> **Your goal**
Show all lines of the listing that hold the word "with".

> **Material to process**

- - - -

Relaxed structures: CuSb2

In CuSb2, a fraction x of the Cu atoms was replaced by Au. Every composition used one cell of 12 atoms with 4 of these sites, and the atoms and the lattice relaxed.

CuSb2 (Pnnm), relaxed in PBEsol (our DFT code):
{"group": "Pnnm", "cell": {"a": 5.237, "b": 6.45, "c": 3.992}, "sites": [["Cu", "2a", 0, 0, 0], ["Sb", "4g", 0.2196, 0.3612, 0]]}

CuSb2 (Pnnm), relaxed in AM05 (VASP):
{"group": "Pnnm", "cell": {"a": 5.227, "b": 6.449, "c": 4.0}, "sites": [["Cu", "2a", 0, 0, 0], ["Sb", "4g", 0.2204, 0.3611, 0]]}

CuSb2 (Pnnm), relaxed in MS-B86bl (VASP):
{"group": "Pnnm", "cell": {"a": 5.208, "b": 6.48, "c": 4.042}, "sites": [["Cu", "2a", 0, 0, 0], ["Sb", "4g", 0.2222, 0.3607, 0]]}

CuSb2 (Pnnm), relaxed in r2SCAN+SOC (our DFT code):
{"group": "Pnnm", "cell": {"a": 5.289, "b": 6.493, "c": 4.044}, "sites": [["Cu", "2a", 0, 0, 0], ["Sb", "4g", 0.2185, 0.364, 0]]}

Cu3AuSb8 (C2/m), relaxed in PBEsol (our DFT code):
{"group": "C2/m", "cell": {"a": 10.557, "b": 8.14, "c": 8.366, "beta": 128.96}, "sites": [["Au", "2a", 0, 0, 0], ["Cu", "2b", 0, 0.5, 0], ["Cu", "4h", 0, 0.2493, 0.5], ["Sb", "4i", 0.2015, 0.5, 0.6209], ["Sb", "4i", 0.2059, 0, 0.6416], ["Sb", "8j", 0.0735, 0.2607, 0.8598]]}

Cu3AuSb8 (C2/m), relaxed in r2SCAN+SOC (our DFT code):
{"group": "C2/m", "cell": {"a": 10.672, "b": 8.214, "c": 8.428, "beta": 128.98}, "sites": [["Au", "2a", 0, 0, 0], ["Cu", "2b", 0, 0.5, 0], ["Cu", "4h", 0, 0.2493, 0.5], ["Sb", "4i", 0.2021, 0.5, 0.6213], ["Sb", "4i", 0.2052, 0, 0.6375], ["Sb", "8j", 0.0757, 0.2594, 0.863]]}

CuAuSb4 (Fdd2), relaxed in PBEsol (our DFT code):
{"group": "Fdd2", "cell": {"a": 10.651, "b": 13.136, "c": 8.273}, "sites": [["Au", "8a", 0, 0, 0.0008], ["Cu", "8a", 0, 0, 0.4993], ["Sb", "16b", 0.1055, 0.1888, 0.9899], ["Sb", "16b", 0.1115, 0.1783, 0.5101]]}

CuAuSb4 (Fdd2), relaxed in AM05 (VASP):
{"group": "Fdd2", "cell": {"a": 10.634, "b": 13.123, "c": 8.286}, "sites": [["Au", "8a", 0, 0, 0.0009], ["Cu", "8a", 0, 0, 0.4992], ["Sb", "16b", 0.106, 0.1887, 0.9901], ["Sb", "16b", 0.1118, 0.1785, 0.5099]]}

CuAuSb4 (Fdd2), relaxed in MS-B86bl (VASP):
{"group": "Fdd2", "cell": {"a": 10.674, "b": 13.153, "c": 8.316}, "sites": [["Au", "8a", 0, 0, 0.0014], ["Cu", "8a", 0, 0, 0.4982], ["Sb", "16b", 0.1067, 0.1884, 0.9906], ["Sb", "16b", 0.1116, 0.1784, 0.5096]]}

CuAuSb4 (Fdd2), relaxed in r2SCAN+SOC (our DFT code):
{"group": "Fdd2", "cell": {"a": 10.76, "b": 13.235, "c": 8.331}, "sites": [["Au", "8a", 0, 0, 0.001], ["Cu", "8a", 0, 0, 0.4991], ["Sb", "16b", 0.1052, 0.1889, 0.9911], ["Sb", "16b", 0.1102, 0.1805, 0.5088]]}

CuAuSb4 (Fdd2), relaxed in HSE06 (our DFT code):
{"group": "Fdd2", "cell": {"a": 10.608, "b": 13.239, "c": 8.405}, "sites": [["Au", "8a", 0, 0, 0.0005], ["Cu", "8a", 0, 0, 0.4998], ["Sb", "16b", 0.1053, 0.1888, 0.9914], ["Sb", "16b", 0.1118, 0.1803, 0.5084]]}

CuAu3Sb8 (C2/m), relaxed in PBEsol (our DFT code):
{"group": "C2/m", "cell": {"a": 10.727, "b": 8.429, "c": 8.512, "beta": 128.82}, "sites": [["Au", "2c", 0, 0, 0.5], ["Au", "4g", 0, 0.2508, 0], ["Cu", "2d", 0, 0.5, 0.5], ["Sb", "4i", 0.0675, 0.5, 0.8536], ["Sb", "4i", 0.0864, 0, 0.8767], ["Sb", "8j", 0.2026, 0.2596, 0.6263]]}

CuAu3Sb8 (C2/m), relaxed in r2SCAN+SOC (our DFT code):
{"group": "C2/m", "cell": {"a": 10.855, "b": 8.46, "c": 8.587, "beta": 128.96}, "sites": [["Au", "2c", 0, 0, 0.5], ["Au", "4g", 0, 0.2514, 0], ["Cu", "2d", 0, 0.5, 0.5], ["Sb", "4i", 0.0716, 0.5, 0.8586], ["Sb", "4i", 0.0859, 0, 0.8764], ["Sb", "8j", 0.2034, 0.2585, 0.6251]]}

AuSb2 (Pnnm), relaxed in AM05 (VASP):
{"group": "Pnnm", "cell": {"a": 5.395, "b": 6.705, "c": 4.288}, "sites": [["Au", "2a", 0, 0, 0], ["Sb", "4g", 0.216, 0.3714, 0]]}

AuSb2 (Pnnm), relaxed in MS-B86bl (VASP):
{"group": "Pnnm", "cell": {"a": 5.417, "b": 6.721, "c": 4.298}, "sites": [["Au", "2a", 0, 0, 0], ["Sb", "4g", 0.2163, 0.3712, 0]]}

AuSb2 (Pnnm), relaxed in r2SCAN+SOC (our DFT code):
{"group": "Pnnm", "cell": {"a": 5.473, "b": 6.744, "c": 4.295}, "sites": [["Au", "2a", 0, 0, 0], ["Sb", "4g", 0.2133, 0.3729, 0]]}

Relaxed structures from a DFT study of Se on Si's site next to Se on Si's site in Si (Fd-3m)

They can include metastable forms, forms that only their symmetry keeps from distorting, and reference structures, such as a clean host or a free molecule. Many lattices were held, and may come from another functional. Learned potentials proposed many of the starting structures, and made any amorphous part.

A supercell with the defect (2 Se and 214 Si atoms), relaxed in r2SCAN:
216
Lattice="16.3327 0 0 0 0 16.3327 0 -16.3327 0" pbc="T T T"
Si 0.68 -15.653 0.684
Si 6.124 -15.658 0.682
Si 11.561 -15.652 0.692
Si 3.403 -12.935 0.681
Si 8.844 -12.932 0.683
Si 14.287 -12.925 0.691
Si 0.683 -10.204 0.687
Si 6.125 -10.21 0.679
Si 11.567 -10.206 0.683
Si 3.408 -7.487 0.673
Si 8.848 -7.484 0.679
Si 14.291 -7.48 0.678
Si 0.684 -4.764 0.679
Si 6.129 -4.766 0.673
Si 11.57 -4.761 0.682
Si 3.407 -2.043 0.678
Si 8.84 -2.045 0.687
Si 14.289 -2.04 0.686
Si 4.763 -14.294 2.04
Si 10.204 -14.289 2.049
Si 15.649 -14.291 2.042
Si 2.042 -11.575 2.044
Si 7.484 -11.571 2.043
Si 12.925 -11.567 2.049
Si 15.649 -8.851 2.034
Si 4.765 -8.849 2.039
Si 10.208 -8.845 2.042
Si 2.045 -6.129 2.031
Si 7.489 -6.123 2.039
Si 12.93 -6.12 2.04
Si 4.772 -3.403 2.03
Si 10.209 -3.397 2.04
Si 15.653 -3.402 2.038
Si 2.044 -0.682 2.035
Si 7.493 -0.677 2.034
Si 12.926 -0.679 2.044
Si 3.404 -15.66 3.4
Si 8.845 -15.658 3.403
Si 14.285 -15.653 3.399
Si 0.677 -12.938 3.406
Si 6.124 -12.937 3.403
Si 11.567 -12.933 3.41
Si 3.406 -10.216 3.402
Si 8.848 -10.21 3.403
Si 14.291 -10.21 3.405
Si 0.687 -7.505 3.383
Si 6.128 -7.489 3.399
Si 11.572 -7.485 3.402
Si 3.413 -4.771 3.388
Si 8.855 -4.766 3.398
Si 14.293 -4.764 3.399
Si 0.682 -2.044 3.395
Si 6.146 -2.05 3.381
Si 11.564 -2.043 3.4
Si 15.652 -6.157 4.728
Si 2.052 -3.409 4.742
Si 4.8 -0.679 4.727
Si 15.648 -0.681 4.75
Si 2.041 -14.306 4.771
Si 7.487 -14.294 4.764
Si 12.931 -14.295 4.77
Si 4.764 -11.579 4.763
Si 10.207 -11.57 4.767
Si 15.653 -11.575 4.766
Si 2.045 -8.856 4.759
Si 7.488 -8.849 4.762
Si 12.93 -8.846 4.765
Si 4.769 -6.126 4.758
Si 10.215 -6.122 4.761
Si 7.497 -3.403 4.755
Si 12.932 -3.4 4.76
Si 10.206 -0.679 4.759
Si 0.666 -15.673 6.131
Si 6.127 -15.66 6.124
Si 11.565 -15.655 6.126
Si 3.4 -12.943 6.127
Si 8.846 -12.935 6.125
Si 14.29 -12.937 6.136
Si 0.682 -10.213 6.124
Si 6.126 -10.216 6.121
Si 11.57 -10.208 6.125
Si 3.411 -7.496 6.116
Si 8.854 -7.487 6.12
Si 14.296 -7.488 6.123
Si 0.702 -4.822 6.061
Si 6.14 -4.771 6.115
Si 11.576 -4.76 6.125
Si 3.468 -2.068 6.059
Si 8.849 -2.043 6.12
Si 14.292 -2.03 6.117
Si 15.606 -3.513 7.345
Si 2.165 -0.653 7.362
Si 4.757 -14.306 7.486
Si 10.205 -14.291 7.488
Si 15.657 -14.297 7.499
Si 2.043 -11.573 7.484
Si 7.484 -11.575 7.486
Si 12.929 -11.567 7.491
Si 4.769 -8.855 7.482
Si 10.211 -8.845 7.485
Si 15.654 -8.85 7.484
Si 2.051 -6.138 7.477
Si 7.496 -6.129 7.482
Si 12.942 -6.118 7.484
Si 4.785 -3.409 7.475
Si 10.204 -3.402 7.479
Si 7.492 -0.682 7.484
Si 12.922 -0.692 7.486
Se 0.907 -2.274 8.62
Si 8.843 -15.653 8.847
Si 14.15 -15.542 8.8
Si 11.534 -12.897 8.847
Si 3.403 -10.213 8.846
Si 8.84 -10.204 8.844
Si 14.289 -10.205 8.848
Si 0.685 -7.49 8.843
Si 6.145 -7.504 8.84
Si 11.571 -7.48 8.847
Si 3.466 -4.822 8.825
Si 8.848 -4.764 8.844
Si 6.133 -2.044 8.845
Si 11.555 -2.041 8.843
Si 3.397 -15.673 8.861
Si 0.677 -12.926 8.85
Si 6.121 -12.938 8.85
Si 14.304 -4.758 8.851
Si 2.029 -14.297 10.203
Si 7.485 -14.291 10.211
Si 12.866 -14.233 10.229
Si 4.762 -11.575 10.207
Si 10.188 -11.55 10.214
Si 15.648 -11.565 10.212
Si 2.044 -8.85 10.206
Si 7.493 -8.85 10.211
Si 12.93 -8.842 10.209
Si 4.799 -6.157 10.208
Si 10.212 -6.117 10.204
Si 15.656 -6.129 10.204
Si 7.49 -3.402 10.207
Si 12.936 -3.382 10.193
Si 4.777 -0.681 10.212
Si 10.2 -0.678 10.21
Si 2.183 -3.513 10.254
Se 15.425 -0.448 10.435
Si 6.129 -15.652 11.575
Si 11.548 -15.646 11.579
Si 3.391 -12.937 11.57
Si 8.836 -12.925 11.573
Si 14.282 -12.917 11.578
Si 0.679 -10.205 11.571
Si 6.122 -10.21 11.569
Si 11.564 -10.199 11.572
Si 3.404 -7.488 11.564
Si 8.849 -7.48 11.569
Si 14.289 -7.482 11.571
Si 0.676 -4.758 11.556
Si 6.128 -4.764 11.567
Si 11.576 -4.748 11.569
Si 3.411 -2.03 11.568
Si 8.841 -2.04 11.571
Si 0.727 -15.542 11.71
Si 14.168 -2.069 11.692
Si 4.757 -14.295 12.929
Si 10.193 -14.284 12.94
Si 2.037 -11.567 12.931
Si 7.479 -11.567 12.935
Si 12.922 -11.559 12.938
Si 4.763 -8.846 12.93
Si 10.207 -8.839 12.934
Si 15.651 -8.842 12.93
Si 2.043 -6.118 12.918
Si 7.487 -6.12 12.93
Si 12.933 -6.112 12.927
Si 4.768 -3.4 12.928
Si 10.206 -3.395 12.931
Si 15.667 -3.382 12.923
Si 2.041 -0.692 12.938
Si 7.484 -0.679 12.934
Si 15.631 -14.233 12.993
Si 12.865 -0.654 12.995
Si 3.401 -15.655 14.295
Si 8.836 -15.652 14.299
Si 14.281 -15.646 14.312
Si 0.68 -12.897 14.326
Si 6.117 -12.932 14.293
Si 11.564 -12.929 14.296
Si 3.402 -10.208 14.29
Si 8.845 -10.206 14.292
Si 14.288 -10.199 14.296
Si 0.68 -7.48 14.289
Si 6.126 -7.485 14.288
Si 11.569 -7.476 14.291
Si 3.402 -4.76 14.284
Si 8.846 -4.761 14.29
Si 14.291 -4.748 14.284
Si 0.685 -2.041 14.305
Si 6.127 -2.043 14.296
Si 11.533 -2.043 14.327
Si 2.042 -8.845 15.649
Si 4.766 -6.122 15.645
Si 15.656 -6.117 15.648
Si 2.039 -14.291 15.655
Si 7.478 -14.289 15.656
Si 12.92 -14.284 15.667
Si 4.761 -11.57 15.653
Si 10.204 -11.566 15.655
Si 15.646 -11.55 15.672
Si 7.485 -8.845 15.652
Si 12.926 -8.839 15.653
Si 10.208 -6.117 15.652
Si 2.048 -3.402 15.656
Si 7.487 -3.397 15.651
Si 12.929 -3.395 15.654
Si 4.768 -0.679 15.654
Si 10.186 -0.672 15.674
Si 15.65 -0.678 15.66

- - - -

> **Task output**
In CuSb2, a fraction x of the Cu atoms was replaced by Au. Every composition used one cell of 12 atoms with 4 of these sites, and the atoms and the lattice relaxed.
A supercell with the defect (2 Se and 214 Si atoms), relaxed in r2SCAN:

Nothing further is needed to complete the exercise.